■ **WORK ITEM**
From the thread on inversion in a circle, list every transformation whose letter appears in the product $t^{-1}d^{-1}Idt$ in Answer 3, giving each letter once along with the definition stated for it.

■ **PASSAGE TO READ**
■ ■ ■ ■ ■

Inversion in a circle as radius goes to infinity.

Question

I am trying to show that the in the limit case as the circle gets very large, inversion in it is equivalent to reflection in a line. I have the transform $z \to c+ \frac{R^2}{ (\overline z -\overline c)} $ for inversion of $z$ in a circle radius $R$ centred at $c$. I am unsure how to go about taking a limit to get the result as limit as R goes to infinity does not too exist. As such I assume you need to take a limit less than infinity. How would you go about finding a suitable limit case?

Answer 1

You are right that the statement you want is false without more care taken in the formulation of its statement.

In order to get a true statement, you need to let the center of the circle vary as its radius varies.

Here's a true statement. For each value of the radius $R > 0$ let $P_R$ denote the point $R+0i$ in the complex plane, and let $C_R$ denote the circle of radius $R$ centered on $P_R$. Note that $C_R$ is tangent to the imaginary axis at the origin. The true statement is that as we let $R$ approach $+\infty$, inversion in the circle $C_R$ converges to reflection across the imaginary axis.

Answer 2

Fix a point on the circle and send the center to infinity.

Answer 3

For clarity, given a circle $C$ of radius $R$ centred at some point $c\in\mathbb{C}$, let $t$ be the translation sending $c$ to the origin, $d$ the dilation of the plane by $1/R$, and $I$ inversion in the unit circle, then inversion $I_C$ in $C$ is equal to the product $t^{-1}d^{-1}Idt$. Thus $$\tag{*}I_C(z)=\frac{R^2}{\left(\overline{z}-\overline{c}\right)}+c.$$ We wish to prove that reflection in a line is a limiting case of inversion in a circle. This means, given any line $\mathscr{L}$ tangent to $C$, if we keep the point of intersection fixed and let $R\rightarrow\infty$ by moving $c$, then $I_C$ tends to reflection $r_{\small{\mathscr{L}}}$ in $\mathscr{L}$.

Since rotations and translations are isometries, it suffices to prove the result for reflection $r$ in the line $1+i\mathbb{R}$ (or the imaginary axis $i\mathbb{R}$, or any vertical line; I just like to start with the unit circle): $$r(z)=2-\overline{z}.$$ Further, we can take $z$ to be any point on the $x$-axis other than $1$, so that $r(z)=2-z$.

Hence, for given $\delta\geq 0$ we consider a circle of radius $R=1+\delta$ centred at $c=-\delta$ on the real line. Plugging these values into $(*)$ we get $$\frac{(1+\delta)^2}{z+\delta}-\delta=\frac{1+\delta(2-z)}{z+\delta}\rightarrow 2-z\space\text{as}\space \delta \rightarrow\infty.$$

■ ■ ■ ■ ■

■ **COLLECTED MATERIAL**
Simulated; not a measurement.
{"formula": "ScTi5", "space_group": "P-62m", "property": "optical response and colour of a metal", "method": {"name": "r²SCAN", "program": "dft", "known_error": "In our tests on 21 metals, its reflectance near 633 nm missed the measured one by 4 percentage points in the median, but by 19 to 28 in copper, TiN and AuAl₂, and in an earlier test by 38 in VN."}, "notes": ["The spectrum is that of independent particles, without local fields or spin–orbit coupling. The free electrons' damping isn't calculated, but taken as 0.1 eV. The transitions between bands are smeared by 0.1 eV, and their lifetimes, which would smooth peaks and dips, are left out.", "A reflectance is a flat surface's at normal incidence, and the colour is that of its mirror reflection in daylight. They and ε are means over polarisations. The film is free-standing and has that mean ε, and the sunlight is AM1.5G. The sphere is far smaller than the wavelength, and a value for a range is a mean over photon energy.", "These are the figures of the magnetic order that is given, and can change much with that order. The plasma energy and colour can be far off if the moments are false.", "The lowest plasmon is taken as the first energy at which ε₁ rises through zero with an ε₂ under 2, or under 5 if that zero is sharp. The strongest peak of energy loss can lie far higher. Over 8 eV ε₁ often grazes zero, so the plasmon can be many eV wide, and another zero could have counted. Its energy hasn't been tested against measurement."], "caution": "The crystal's structure or ground state is in some doubt; see the notes after the results.", "structure": {"cell": {"a": 5.202, "c": 4.684}, "sites": [["Sc", "1a", 0, 0, 0], ["Ti", "2c", "1/3", "2/3", 0], ["Ti", "3g", 0.3516, 0, 0.5]], "relaxed_in": "r²SCAN", "starting_structure": "a calculated one from the Open Quantum Materials Database"}, "values": {"unscreened_plasma_energy_of_free_electrons_eV": 2.69, "least_unscreened_plasma_energy_over_polarisations_eV": 2.49, "polarisation_of_plasmon_and_onset": "across c", "lowest_plasmon_eV": 8.95, "interband_onset_eV": null, "reflectance_percent": {"450 nm": 58, "550 nm": 61, "633 nm": 59, "650 nm": 59}, "permittivity_at_633_nm": {"ε1": 0.92, "ε2": 28}, "interband_ε2": {"0.5 eV": 47, "0.75 eV": 53, "1 eV": 36, "1.25 eV": 30, "1.5 eV": 28, "2 eV": 28, "3 eV": 15, "5 eV": 5.8}, "colour_CIELAB": {"L*": 82, "a*": -2, "b*": 2, "C*": 2}, "sunlight_absorbed_by_an_opaque_piece_percent": 41, "daylight_through_a_10_nm_film_percent": 16, "width_of_hyperbolic_range_eV": 0.0, "absorption_of_a_small_sphere_in_water_um2_per_um3": {"400 to 700 nm": 13, "700 to 1350 nm": 4.0}, "mean_interband_ε2_from_800_to_2500_nm": 38}, "ground_state": {"method": "r²SCAN", "program": "dft", "energy_above_hull_meV_per_atom": 49, "magnetic_order": "antiferromagnetic", "kind_of_order_is_decided_in_this_method": false}, "notes_on_the_results": {"notes": ["The free electrons' plasma energy is 2.69 eV (2.8 across c and 2.5 along c). The plasmon is given for light polarised across c, where the crystal conducts best. That polarisation's ε₁ first rises through zero at 0.55 eV, but with an ε₂ of 39 that is too damped to count as a plasmon. The lowest zero that is sharp, or has little loss, is the plasmon at 8.95 eV.", "Up to 8 eV, the mean ε₂ of the transitions between bands has a local peak of 6.4 at 7.0 eV. For light polarised across c, the ε₂ of the transitions between bands is already over 1 at 0.3 eV, the lowest energy that is looked at, so no onset is given. A clear window, in which it stays under 1 just above the plasmon, is looked for only where the plasmon lies under 5 eV.", "At 633 nm, by axis, ε is 3.5 + 29i across c and −4.3 + 28i along c. Depending on the polarisation, it reflects 58% across c and 62% along c, a contrast of 4 points.", "The absorption of a small sphere of it in water has no strong, clear peak between 0.5 and 5 eV, but rises to 72 μm² per μm³ by 5 eV. The sphere's plasmon needs ε₁ near −3.5 and a small ε₂.", "From 0.75 eV to 1.38 eV, ε₁ is negative for one polarisation and positive for another, and that is the widest of several such stretches. But to count as hyperbolic it has to be larger in size than ε₂ in both, and no such range is 0.05 eV wide. Within that stretch it comes nearest at 1.28 eV, where ε is 10 + 27i across c and −6.6 + 34i along c.", "The remaining notes are on the crystal's structure and ground state.", "The magnetic order is undecided, since the lowest states are too close to rank with confidence. DFT often gives a metal weak moments that the real one lacks, so this one's may not be real."]}, "run_times": {"this_property": ["r²SCAN single point with independent-particle optics (6 atoms, 1,100 k-points, 63 empty bands, k·p interpolation between the k-points, spin-polarised): 58 min on 4 vCPUs (AMD EPYC)."]}}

■ ■ ■ ■ ■

■ **OUTPUT FOR THIS TASK**
- $t$: the translation sending $c$ to the origin
- $d$: the dilation of the plane by $1/R$
- $I$: inversion in the unit circle